Consider the following situation:

A 2.0 kg block is placed against a compressed spring on a frictionless 30° incline. The spring
of force constant 19.6 N/cm is compressed 20 cm and then released. How far up the incline will the block go before coming to rest?

2. Relevant equations

3. The attempt at a solution

The suggested (but perhaps naive) solution to this problem is to calculate the potential energy stored in the spring when it is compressed and set this value equal to the change in gravitational potential energy (see, for instance, http://www.physics.udel.edu/~jim/PHYS207_10J/Homework%20Solutions/Hwk7sol.pdf [Broken]). However, I see two fundamental problems with this approach:

First, suppose our system is composed of the block, spring, ramp, and Earth. Then at its highest point (as with its initial condition when it compresses the spring), the block has no kinetic energy. Let the release point be the reference point for gravitational potential energy (potential energy = 0) and the unstretched equilibrium length of the spring to be its potential energy reference point. What is to say that when the block reaches its highest point, the spring will be at its equilibrium position? If this is not the case, then it certainly can't be true that the entire spring potential energy may be converted to gravitational potential energy.
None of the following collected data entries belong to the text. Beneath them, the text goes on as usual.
(2 0 -1) B-type yttrium sesquioxide surface
functional: r2SCAN
VBM depth below vacuum: 6.43 eV

(2 1 1) tetragonal dimolybdenum boride surface (space group No. 140)
functional: r2SCAN
work function: 4.69 eV

Fe₂Co₂Al (space group No. 139)
functional: r2SCAN
remark: 58% if the elements aren't told apart
area fraction of the dominant facet family in the Wulff shape: 29 %

Ag₄Ga₃Rh(SO₄)₈ (space group No. 12)
functional: r2SCANh
total magnetic moment per atom: 0.00 μ_B/atom

YO(OH) (space group P21/m), (001) surface
functional: band alignment in G0W0 (on r2SCAN's bands)
G0W0 ionization potential: 6.21 eV
electron affinity χ at the G_0W_0 level: -0.32 eV

(10-10) Y₃Sc₂Sb₃ surface (space group No. 193)
functional: r2SCAN+rVV10
surface energy γ: 1.09 J m-2

MoGe (space group P213)
functional: r2SCAN+rVV10
ρ: 9.19 g/cm3
signed distance to the hull of all other phases (positive above): 72 meV per atom
cohesive energy E_c: 5.13 eV atom⁻¹
DOS at E_F: 0.67 per eV per atom

In4Se3S2 (space group C2/m), (20-3) surface
functional: r2SCAN+rVV10
work function: 4.78 eV

Ag3CuS2 (space group I41/a)
functional: r2SCANh
volume: 19.3 Å^3/atom
expt.: Ag3CuS2 (I41/amd): volume = 18.41 Å³/atom (diffraction)

Lu₆In₅SbO₁₈ (space group No. 8)
functional: r2SCANh
volume: 13.6 Å^3/atom

Sc₂Co₃Be (space group No. 166)
functional: r2SCAN
total magnetic moment per atom: 0.59 μ_B/atom

Ag₁₆CuBe₇Ge₈S₃₂ (space group No. 82)
functional: r2SCAN
modulus of elasticity in shear: 20 GPa
Young's modulus of elasticity: 55 GPa

vanadium(IV) oxide(M1)
functional: r2SCAN+U+rVV10
ρ: 4.68 g/cm3
signed distance to the hull of all other phases (positive above): 9 meV per atom
expt.: density = 4.65 g/cm³

NaTbSi₂O₆ (space group No. 2)
functional: r2SCAN+rVV10
remark: 4f moments left out
total magnetic moment per atom: 0.00 μ_B/atom

Sb3S2 (space group C2/m)
functional: r2SCAN+D4
E_exf: 25.3 meV/Å^2

(0 0 1) Zr₅Mo surface (space group No. 12)
functional: r2SCAN
work function: 3.43 eV

CaZrNi₂Si₂ (space group No. 164)
functional: r2SCAN
modulus of elasticity in shear: 61 GPa
Young's modulus of elasticity: 150 GPa

Nb32ON40 (space group Cm), no spin
functional: r2SCAN
ρ: 7.24 g/cm3
cohesive energy E_c: 6.70 eV atom⁻¹
DOS at E_F: 0.19 per eV per atom

Ag₂GaAlO₄ (space group No. 164)
functional: r2SCAN
ρ: 6.80 g/cm3
signed distance to the hull of all other phases (positive above): 8 meV per atom
cohesive energy E_c: 4.74 eV atom⁻¹

Ni₈InB₁₅O₃₂ (space group No. 1)
functional: r2SCAN+U
total magnetic moment per atom: 0.00 μ_B/atom

PrPd3Zn2 (space group P6/mmm), (11-21) surface
functional: r2SCAN
surface energy γ: 1.30 J m-2

Ta₂Pd₃Se₈ (space group No. 55), neutral Se-site vacancy, Se-rich regime
functional: r2SCAN
defect formation energy: 2.15 eV

Sc₃VO₆ (space group No. 206)
functional: r2SCAN
volume: 11.5 Å^3/atom

Co₂FeSi (space group No. 225)
functional: r2SCAN
site magnetic moment (max.): 3.10 μB
saturation magnetic polarisation J_s: 1.59 T
Fermi-level spin polarization magnitude: 70 %
expt.: ordered moment = 2.6 μB (L2_1 full Heusler, for Fe, 300 K, XMCD at L2), saturation magnetisation = 1.508 T (L21)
At the r2SCAN level, Se replacing P (SeP) (site 3 of 5) in In5GaP5Sb [Pmm2, #25] (1-in-20 replacement) shows a substitutional energy of 0.20 eV.
According to WC, a BeCd3Te4(100) slab [I-42m, #121] (15.7 Å thin film) has a CBM depth below vacuum of 4.72 eV.
At the HISS level, an ordered Mg0.5Cd0.25Hg0.25Te(11-20) slab [P3m1, #156] (6.9 Å thin film) shows a calculated energy band gap of 2.82 eV.
At the r2SCAN+D3(BJ) level, WReTe4 [P-1, #2] shows a volume of 25.9 A^3/atom.
At the AM05 level, a neutral Ru-on-La antisite in SrLaRu2Ge2 [P4mm] (24-atom cell, from the pure elements) (remark: doubtful: it includes the strain energy of another functional's geometry) shows an E_f of 4.26 eV.
At the HSE06 level, P replacing N (P_N) (site 2 of 3) in Ti6V2CN3 [Cm, #8] (with 11.1% phosphorus) shows a density of states within about 0.4 eV of the Fermi energy of 0.429 states/eV per atom.
According to r2SCAN, Zn substituting for Ga in Ba5InGa2 [Fmmm] (1 in 8) has a unit-cell parameter a of 12.52 Å, a unit-cell parameter b of 12.55 Å, a c lattice constant of 17.28 Å, a ⟨dNN⟩ at the dopant site of 2.447 Å and a ΔV/V (per-atom volumes) of 0.194 %.
At the MACE-MPA-0 (machine-learned potential) level, Nb5S2 [I4/mmm, #139] (remark: without LO-TO splitting) shows a maximum zone-center phonon frequency (no LO-TO splitting) of 232 cm⁻¹.
At the PBEsol level, LiCa5Zn5Sn [Imm2] shows a volume of 22.6 A^3/atom.
At the r2SCAN+D3(BJ) level, Re on the Sn site in SnS₂ [I4₁/amd] (1/8 substitution) shows a substitutional energy of 0.67 eV.
According to SCAN, a neutral Te-on-Hf antisite (TeHf) (11-fold site) in Hf6PtTe2 [P31m, #157] (supercell of 27 atoms) has a density of states within about 0.4 eV of the Fermi energy of 0.598 states/eV per atom.
At the GAM level, a neutral Cr vacancy (Vac_Cr) (site 1 of 3) in Ta3VCr7Al [P3m1, #156] (36-atom supercell, referenced to the pure elements) (remark: doubtful: it includes the strain energy of another functional's geometry) shows an E_f of 3.82 eV.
DFT results

Compound, Space group, Theory, Result, experiment
Hf2AuBe2, I4/mmm, r²SCAN, density 11.74 g/cm3; ΔE vs. competing phases 576 meV/atom; cohesive energy Ec 4.65 eV/atom; density of states at the Fermi level 0.61 per eV per atom, -
mercury(II) tungstate (HgWO₄), "P2/c, No. 13", r2SCAN+rVV10, density 9.62 g/cm3; ΔE vs. competing phases 14 meV/atom; cohesive energy Ec 5.15 eV/atom, "HgWO4 (monoclinic, C2/c): density 9.212 g/cm³"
Simulation summary

1. Ba2Mg2SnSi (P4mm): r²SCAN elastic constant (C11) 74.9 GPa, elastic constant (C12) 11.1 GPa, elastic constant (C13) 21.9 GPa, elastic constant (C33) 52.3 GPa, elastic constant (C44) 20.2 GPa, elastic constant (C66) 35.1 GPa
2. Sc4GeSeS2 (P2/m): r²SCAN elastic constant (C46) 18.9 GPa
{"compound": "CH2CHC(a) → CHCHC(a) + H(a) on the Al-terminated (100) face of RuAl", "method": "RPBE//rev-vdW-DF2", "remark": "not checked against measurements", "reaction energy with each species adsorbed separately [eV]": 0.39}
{"compound": "clean (111) surface of platinum", "system": "reaction BuSH → C4H9S* + H* (by C-H scission; BuSH = butanethiol), lateral cell area: 1.07 nm²", "method": "rev-vdW-DF2//r2SCAN+rVV10", "remark": "not checked against measurements; its electronic state is in doubt", "E(adsorbed products) − E(separated reactants), with the surface annealed [eV]": -1.61}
Simulation summary

| Crystal | Functional | Wavenumber of the lowest-lying optical phonon at the Brillouin zone centre (negative if imaginary) [cm-1] |
|---|---|---|
| FeSi-type RuSi | PET-MAD-S 1.6 (machine-learned potential) | 135.3 |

First-principles data

[DFT-PBEsol] Pb₂CoZnS₄ [P4/mmm, no. 123]: density of states within about 0.2 eV of the Fermi energy = 0.581 states/eV per atom, spin polarization ratio near the Fermi energy = -75.66 %, maximum site-projected spin moment = 1.417 μB
[rVV10] SnPBr [P3m1, no. 156], under 0.5 GPa pressure: volume per atom = 27 Å³ per atom
[DFT-PBEsol] Ta₃WSi₈ [Immm, no. 71] (remark: doubtful: it includes the strain energy of another functional's geometry): E_form = -0.5 eV per atom
[DFT-PBEsol] AgCoO₂ [R3̄m, no. 166] (remark: without LO-TO splitting): highest Γ-point phonon frequency = 625 cm⁻¹
[DFT-PBEsol] LaBiScAlO₆ [I4̄, no. 82]: CBM effective mass = 0.37 m₀
[SevenNet-l3i5 (machine-learned potential)] ordered BaZr₀.₅Ti₀.₅Se₃ [Pmm2, no. 25]: frequency of the lowest Γ-point optical mode (negative values denote imaginary frequencies) = -73.66 cm⁻¹
[DFT (LDA)] AlTaCl₈ [P2, no. 3]: E_form = -1.6 eV per atom
[DFT-PBEsol] VSe2, sheet (remark: without LO-TO splitting): highest Γ-point phonon frequency = 365 cm⁻¹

TaTi3P4 (space group C2) by PET-OMat-S (machine-learned potential) → volume 15.6 Å³ per atom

First-principles data

Compound	Space group	System	Functional	Remark	Result	expt.
SnZnLi2Se4	I-4, no. 82	+2% biaxial strain in (001), no Poisson relaxation	PBE	-	mean distance to the nearest neighbour 2.545 Å; shortest distance from Sn to its first shell of neighbours 2.586 Å; longest distance from Sn to its first shell of neighbours 2.586 Å	-
Hg6S5Se	P3m1, no. 156	-	TASK	-	calculated band gap 0.29 eV	-
Pb3S2Se	P-3m1, no. 164	under biaxial strain of -1% in the (0001) plane	HSE06	-	calculated band gap 0.54 eV	-
NaH	Fm-3m	-	PBE+D3(BJ)	-	volume 13.1 Å³/atom	volume 14.53 Å³/atom (diffraction)
Ru2ThGe2	I4/mmm, no. 139	-	r²SCAN	-	lattice constant a 4.287 Å; lattice constant c 9.920 Å; density 10.56 g/cm³; mean distance to the nearest neighbour 2.611 Å; shortest distance from Ge to its first shell of neighbours 2.444 Å; longest distance from Ge to its first shell of neighbours 2.611 Å	-
MgGaAlO4	R3m, no. 160	-	r²SCAN	-	formation energy -2.66 eV/atom	-
Co3Ti3Ge2Si	P-6, no. 174	-	PBEsol	doubtful: it includes the strain energy of another functional's geometry	formation energy -0.72 eV/atom	-
ordered In0.5Al0.5P0.5As0.5	R3m, no. 160	under biaxial strain of +1% in the (10-10) plane	GFN1-xTB (tight binding)	-	volume 23.8 Å³/atom	-
Bh PtCo	P-6m2, no. 187	8 GPa	LAK	-	net magnetic moment 1.19 μB/atom	PtCo (P4/mmm) at ambient pressure: saturation moment per atom 1.2 μB (magnetization)
InBAl2As4	Pm, no. 6	-	GLLB-SC	-	calculated smallest direct gap 1.050 eV	-
Co2Sc	Fd-3m, no. 227	-	PBE	-	density of states within about 0.2 eV of the Fermi level 1.120 states/eV per atom; spin polarisation near the Fermi level -50.10 %; largest spin moment on one atom 1.126 μB	-
Pb6S3Se2Te	P2/m, no. 10	[100] axis strained uniaxially by -3%	PET-OMat-S (machine-learned potential)	-	volume 29.2 Å³/atom	-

crystal & method & bulk modulus [GPa] \\
\hline
wurtzite-derived zinc antimony nitride & DFT (r2SCAN) & 148 \\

Calculated properties

* La4RhAu3 (Pmm2, orthorhombic): r²SCAN electron occupation of the 5d subshell per gold atom 9.5, gold 5d band centre (filled states only, Fermi level at zero) -5.06 eV
* NiRh5Al4 (P4/mmm, tetragonal): r²SCAN electron occupation of the 3d subshell per nickel atom 8.6, nickel 3d band centre (filled states only, Fermi level at zero) -2.28 eV, electron occupation of the 4d subshell per rhodium atom 8.5, rhodium 4d band centre (filled states only, Fermi level at zero) -3.25 eV, electron occupation of the 3p subshell per aluminum atom 2.0, aluminum 3p band centre (filled states only, Fermi level at zero) -4.60 eV
* AuSiTe (Pnma, orthorhombic): r2SCAN+rVV10 electron occupation of the 5p subshell per tellurium atom 4.2, tellurium 5p band centre (filled states only, Fermi level at zero) -2.76 eV
* C16H16Cl4N2O6U (P-1): r2SCAN+rVV10 electron occupation of the 3p subshell per chlorine atom 5.5, occupied Cl 3p band centre relative to the VBM -0.95 eV
* ordered Zr0.25Ti0.75N (Pm-3m, cubic): r²SCAN electron occupation of the 4d subshell per zirconium atom 2.4, zirconium 4d band centre (filled states only, Fermi level at zero) -4.99 eV, electron occupation of the 3d subshell per titanium atom 2.5, titanium 3d band centre (filled states only, Fermi level at zero) -3.71 eV, electron occupation of the 2p subshell per nitrogen atom 4.2, nitrogen 2p band centre (filled states only, Fermi level at zero) -5.37 eV
* C2H4Cl2 (Pnma): r2SCAN+rVV10 electron occupation of the 2p subshell per carbon atom 3.2, electron occupation of the 1s subshell per hydrogen atom 0.7, occupied H 1s band centre relative to the VBM -4.02 eV, electron occupation of the 3p subshell per chlorine atom 5.2, occupied Cl 3p band centre relative to the VBM -1.52 eV
* yttrium oxytelluride (Fddd, orthorhombic): r²SCAN electron occupation of the 4d subshell per yttrium atom 1.4, occupied Y 4d band centre relative to the VBM -3.76 eV, electron occupation of the 2p subshell per oxygen atom 4.9, occupied O 2p band centre relative to the VBM -3.86 eV, electron occupation of the 5s subshell per tellurium atom 1.7, occupied Te 5s band centre relative to the VBM -10.42 eV
* Li3Mn4PaO12 (Im-3): r2SCAN+U electron occupation of the 3d subshell per manganese atom 4.8, occupied Mn 3d band centre relative to the VBM -3.92 eV, electron occupation of the 6d subshell per protactinium atom 1.5, occupied Pa 6d band centre relative to the VBM -3.64 eV, electron occupation of the 5f subshell per protactinium atom 1.4, occupied Pa 5f band centre relative to the VBM -2.22 eV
{"compound": "Cd2PoSe", "space_group": "P-4m2", "method": "r²SCAN+rVV10", "electrons per atom (filled shells, Cd 4d)": 10, "band centre from the valence band top (filled shells, Cd 4d) [eV]": -8.42, "electrons per atom (filled shells, Po 6p)": 5.0, "band centre from the valence band top (filled shells, Po 6p) [eV]": -1.82, "electrons per atom (filled shells, Se 4p)": 5.2, "band centre from the valence band top (filled shells, Se 4p) [eV]": -2.56}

Simulation summary

Ti6Ga2C (P4/mmm)
functional: rev-vdW-DF2
density of states N(E) averaged over approximately EF ± 0.2 eV: 1.045 states/eV per atom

With harmonic transition-state theory on r²SCAN+rVV10//rev-vdW-DF2, we obtain for *CH2NH → *CHNH + *H over Pt(111) (remark: the same calculation in rev-vdW-DF2 missed its lab check on barriers) a log10 of the forward rate constant in s⁻¹ (200 °C) of 7.1, a log10 of the forward rate constant in s⁻¹ (300 °C) of 8.3, a log10 of the forward rate constant in s⁻¹ (400 °C) of 9.1, a log10 of the backward rate constant in s⁻¹ (300 °C, per site at unit coverages) of 4.1 and a log10 of the reaction probability per collision from the gas (300 °C) of 0.0. With r²SCAN+rVV10, we obtain for the ligand transfer F* + GeCl4 → Cl* + GeFCl3, which hands Cl to a top Al atom (originally bonded to 6 F) on α-AlF3(01-12) at the hexacoordinated surface site (1.92 nm² cell) (remark: the saddle may be that of another motion) a Bader charge of the reacting Al atom at the transition state of 2.66 e, a Bader charge of the reacting F atom at the transition state of -0.89 e, a Bader charge of the reacting Ge atom at the transition state of 1.97 e and a Bader charge of the reacting Cl atom at the transition state of -0.54 e. Calculations on the reaction Y* + 3 F* + 2 HNMe2(g) → Y vacancy + YF(NMe2)2(g) + 2 HF(g) at a top Y atom (originally bonded to 8 F) on YF3(010) surface (1.66 nm² cell) with ωB97M-V//r²SCAN+rVV10 (remark: r2SCAN+rVV10 missed its lab check on which materials etch) yield an overall reaction energy per atom removed of 9.56 eV. Calculations on butyltrihydroxysilane adsorbed on amorphous HfO2 with 6.7 OH/nm² (1.19 nm² cell, gas at 10 Pa) with transition-state theory on ωB97M-V//r²SCAN+rVV10 (remark: not checked against measurements; one patch of a glass that a learned potential made) yield a log10 of the equilibrium fractional coverage by the intact molecule, ignoring reactions (250 °C) of 0.0.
Calculated properties

Cr4OF11 [P1] | r²SCAN+U | distance to the convex hull: 61 meV per atom | D_calc: 3.92 g/cm3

First-principles data

crystal	space group	system	theory	remark	result	experiment
SrAg2Si2	I4/mmm, No. 139	(100) surface, 4.4 Å film	DFT-PBE	-	mean nearest-neighbor separation 2.587 Å; slab thickness between the outermost nuclei 2.241 Å; minimum nearest-neighbour distance 2.326 Å	-
SnSi2Ge3	P3m1, No. 156	neutral hydrogen at an interstitial site (H_i), 48-atom cell	DFT (r2SCAN)	-	largest atomic shift in the host crystal 0.626 Å	-
Ti2HfCN2	I4/mmm	(110) surface, 6.6 Å film	DFT-PBEsol	-	surface energy per unit area 1.43 J m⁻²	-
wurtzite ZnS	P63mc, No. 186	(10-10) surface, 13.3 Å film	DFT (r2SCAN)	-	electron affinity 3.60 eV	ZnS (cubic, F-43m): electron affinity = 3.9 eV (298 K)
Ga2NP	R3m, No. 160	(11-20) surface, 7.0 Å film	PBE+D4	doubtful: it includes the strain energy of another functional's geometry	surface energy per unit area 0.81 J m⁻²	-
ordered WTe1.25Se0.75	-	two-dimensional structure	DFT-PBE	doubtful	electron affinity 3.35 eV	-
MgZnO2	Pmc21	(010) surface, 16.8 Å film	HSE06@PBE	-	electron affinity 3.19 eV	-
TiGe2O6	C2/c, No. 15	(001) surface, 10.5 Å film	DFT-PBEsol	-	mean nearest-neighbor separation 1.784 Å; slab thickness between the outermost nuclei 10.02 Å; minimum nearest-neighbour distance 1.735 Å	-
MnSi2	I4/mcm, No. 140	-	MACE-MPA-0 (machine-learned potential)	-	cell volume per atom 12.7 Å3/atom	-
AlB2P2As	P3m1, No. 156	(11-20) surface, 8.3 Å film	DFT-PBEsol	-	electron affinity 4.72 eV	-
CoAg	P-6m2, No. 187	-	MACE-MPA-0 (machine-learned potential)	-	B_0 135 GPa	-
hexagonal La2O3	-	-	HSE06@PBE	-	computed largest gap near E_F 5.623 eV; computed ε(lowest unoccupied) − ε(highest occupied) 5.623 eV	band gap = 5.8 eV (hexagonal)
ordered Ge0.25Si0.75	R3m, No. 160	(11-20) surface, 3.9 Å film, hydrogen-capped	HSE06@PBE	-	computed bandgap energy 2.84 eV	-
InAl2PAs2	I-4m2, No. 119	-	DFT-PBEsol	doubtful	ε(0) 12.9	-
Sc5AlN6	C2/m, No. 12	-	DFT-PBE	-	E_f -1.73 eV per atom	-
TiVSiGe	Pm, No. 6	gallium substituting for germanium (Ga_Ge), under -0.8% of biaxial strain in the (010) plane (on the ordered crystal's own axes), 1 in 6	DFT (r2SCAN)	-	mean density of states in a window of roughly ±0.4 eV centred on E_F 0.615 states/eV per atom	-
orthorhombic Ni2Si	-	(001) surface, 3.5 Å film	DFT-PBEsol	doubtful	mean density of states in a window of roughly ±0.2 eV centred on E_F 0.395 states/eV per atom	-
ordered W0.5Mo0.5Te2	-	two-dimensional structure	DFT-PBEsol	-	unit-cell parameter a 3.422 Å; cell length b 6.262 Å; mean nearest-neighbor separation 2.724 Å; thickness between the outermost atoms 4.139 Å; Te–neighbour distance averaged over the 3 closest atoms 2.747 Å	-
NbW	Cmmm, No. 65	(010) surface, 9.1 Å film	DFT-PBE	-	surface energy per unit area 2.62 J m⁻²	-
Mg2CdZnO4	P3m1, No. 156	chlorine substituting for oxygen (ClO) (next to 1 Mg and 3 Zn), 25% Cl	PBE0	-	computed largest gap near E_F 1.213 eV; computed ε(lowest unoccupied) − ε(highest occupied) 0.000 eV	-
BaNbO3	Pm-3m	-	SCAN	doubtful: it includes the strain energy of another functional's geometry	E_f -3.19 eV per atom	-
Zr2Sn2S4Te3Se	-	two-dimensional structure	DFT-PBEsol	-	E_f -0.74 eV per atom	-
CuInSSe	Pmm2, No. 25	neutral indium vacancy (VIn), 32-atom cell	MS2	-	computed largest gap near E_F 0.380 eV; computed ε(lowest unoccupied) − ε(highest occupied) 0.000 eV	undoped CuInSSe (I-42d): band gap = 1.25 eV (powder, diffuse reflectance)
W2MoSi6	Fmmm, No. 69	neutral silicon vacancy (VSi) (next to 1 Mo, 5 Si and 4 W), 27-atom cell	DFT-PBE	-	average outward relaxation of the first-neighbor shell around the defect -0.008 Å; largest atomic shift in the host crystal 0.125 Å	-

Simulation summary

We ran hybrid DFT (HSE06) on the Al_Cd defect (site 3 of 3) in As1 Cd3 I3 (space group Pm, no. 6) (site fraction 1/12) and found that its calculated widest band gap in the vicinity of the Fermi level is 1.808 eV and its calculated E_LUMO − E_HOMO is 0.000 eV. We ran GW (G0W0@r2SCAN) on Pb6 S2 Se3 Te1 (space group C2, no. 5) and found that its calculated bandgap energy is 0.79 eV. We ran DFT (r2SCAN) on Au1 La1 S2 (space group Pmma, no. 51) and found that its volume per atom is 25.5 Å^3/atom. We ran DFT (LDA) on a sheet of S1 Te1 W1 (space group R3m, no. 160) (layer number N = 1) (remark: doubtful) and found that its CBM depth below vacuum is 4.67 eV. When the Na_Hf defect in Hf4 N4 Zr1 (space group I4/m, no. 87) (site fraction 1/16) is calculated with DFT (r2SCAN), the cell parameter a is 7.211 Å, the cell parameter along the c axis is 4.502 Å, the avg. dopant–NN distance (5 neighbors) is 2.333 Å and the relative change in volume per atom is 0.190 %. When Co3 Ti4 W1(110) surface (space group P4/mmm, no. 123) (6.4 Å slab) is calculated with MACE-MPA-0 (machine-learned potential), the γ_surf is 2.10 J/m^2. When fluorite-type CoSi2 (space group Fm-3m, no. 225) is calculated with DFT (r2SCAN), the average DOS within approximately ±0.4 eV of the Fermi level is 0.299 states/eV per atom, the G_VRH is 86.42 GPa, the VRH-averaged elastic modulus E is 226.6 GPa, the C11 is 279.4 GPa, the C12 is 159.9 GPa and the C44 is 110.7 GPa. In experiments on it, the Young's modulus is 160 GPa, the C11 is 225 GPa (single crystal, 298 K, ultrasonic), the C12 is 138 GPa (single crystal, 298 K, ultrasonic) and the C44 is 84 GPa (single crystal, 298 K, ultrasonic). We ran DFT (r2SCAN) on a (110) film of Cu1 Ir1 Ti4 (approx. thickness 8 Å, Au instead of the outermost Cu) and found that its average DOS within approximately ±0.2 eV of the Fermi level is 0.827 states/eV per atom, its spin polarization near the Fermi level is 8.97 % and its maximum site-projected spin moment is 0.965 Bohr magnetons. When Hf1 S3 Se1 Sn1 (space group Imm2, no. 44) is calculated with DFT (r2SCAN), the E_form is -1.07 eV atom⁻¹. When Cd1 Mg1 Se3 Te1 Zn2 (space group Pm, no. 6) is calculated with PET-OMat-S+D3(BJ) (machine-learned potential), the volume per atom is 26.4 Å^3/atom. We ran MEAM (force field) on Fe1 Mn1 Ni2 (space group Pmmm, no. 47) (remark: not the ground state) and found that its volume per atom is 11.6 Å^3/atom. We ran DFT (r2SCAN) on ThCr2Si2-type BaRh2As2(101) surface (7.7 Å slab) and found that its average DOS within approximately ±0.2 eV of the Fermi level is 0.281 states/eV per atom.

SevenNet-0 (machine-learned potential) run on RbClF6 (space group R-3m) (remark: doubtful: it relaxed to a cell whose proportions differ from the given one's by over 8%; without LO-TO splitting) finished: highest optical phonon frequency at Γ = 536 1/cm
PET-OMat-S (machine-learned potential) run on Cu₂ZnSnS₄ (space group No. 42) finished: average volume per atom = 20.3 A^3/atom [expt.: Cu2ZnSnS4 (I-4): volume 20.02 Å³/atom (293 K, diffraction)]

What I see the problem to be is attributing the potential energy stored in the spring to the energy transfered to the ball. Is this not a problem, in general?

This problem is from an elementary text and, as such, may not be written paying attention to such details. Nonetheless, I have devised a solution which is independent of the abovementioned approach, but still poses some questions:

We may calculate the work done by the spring on the box as it is released (since we are given the force constant and initial compression of the spring) and set this value equal to the change in gravitational potential energy (in this case we take only the box, ramp, and Earth as our system). This equation holds since here an external force acts on our system. This approach also yields the *suggested solution. However, it doesn't seem obviously true that the spring stops acting (contacting) on the box as it passes through its equilibrium position (which is an underlying assumption of this method)?

Last edited by a moderator: May 6, 2017
2. Oct 30, 2012

### Syrus

3. Oct 30, 2012

### CWatters

I think your initial approach is right. Apply conservation of energy...The block continues up until the PE stored in the spring has all been converted to potential energy in the block.

I think the problem is that simple but you are right that in the real world it might not be quite like that..

Why does that matter? The block is not fixed to the spring just placed against it. Once the spring reaches it's rest position it's delivered all it's PE to the block.

In the real world the spring has mass and the end of the spring will have velocity and KE as it reaches and passes the rest point. In other words not all the PE ends up in the block. The question doesn't state that the spring is mass less but the mass isn't given so you can worry about that sort of thing. A massless spring can do things like stop instantly :-)

4. Oct 30, 2012

### Syrus

Ah, so the fundamental, simplifying assumption is that the spring instantly come to rest upon reaching its equilbrium length. Perhaps this should be stated in the problem, no?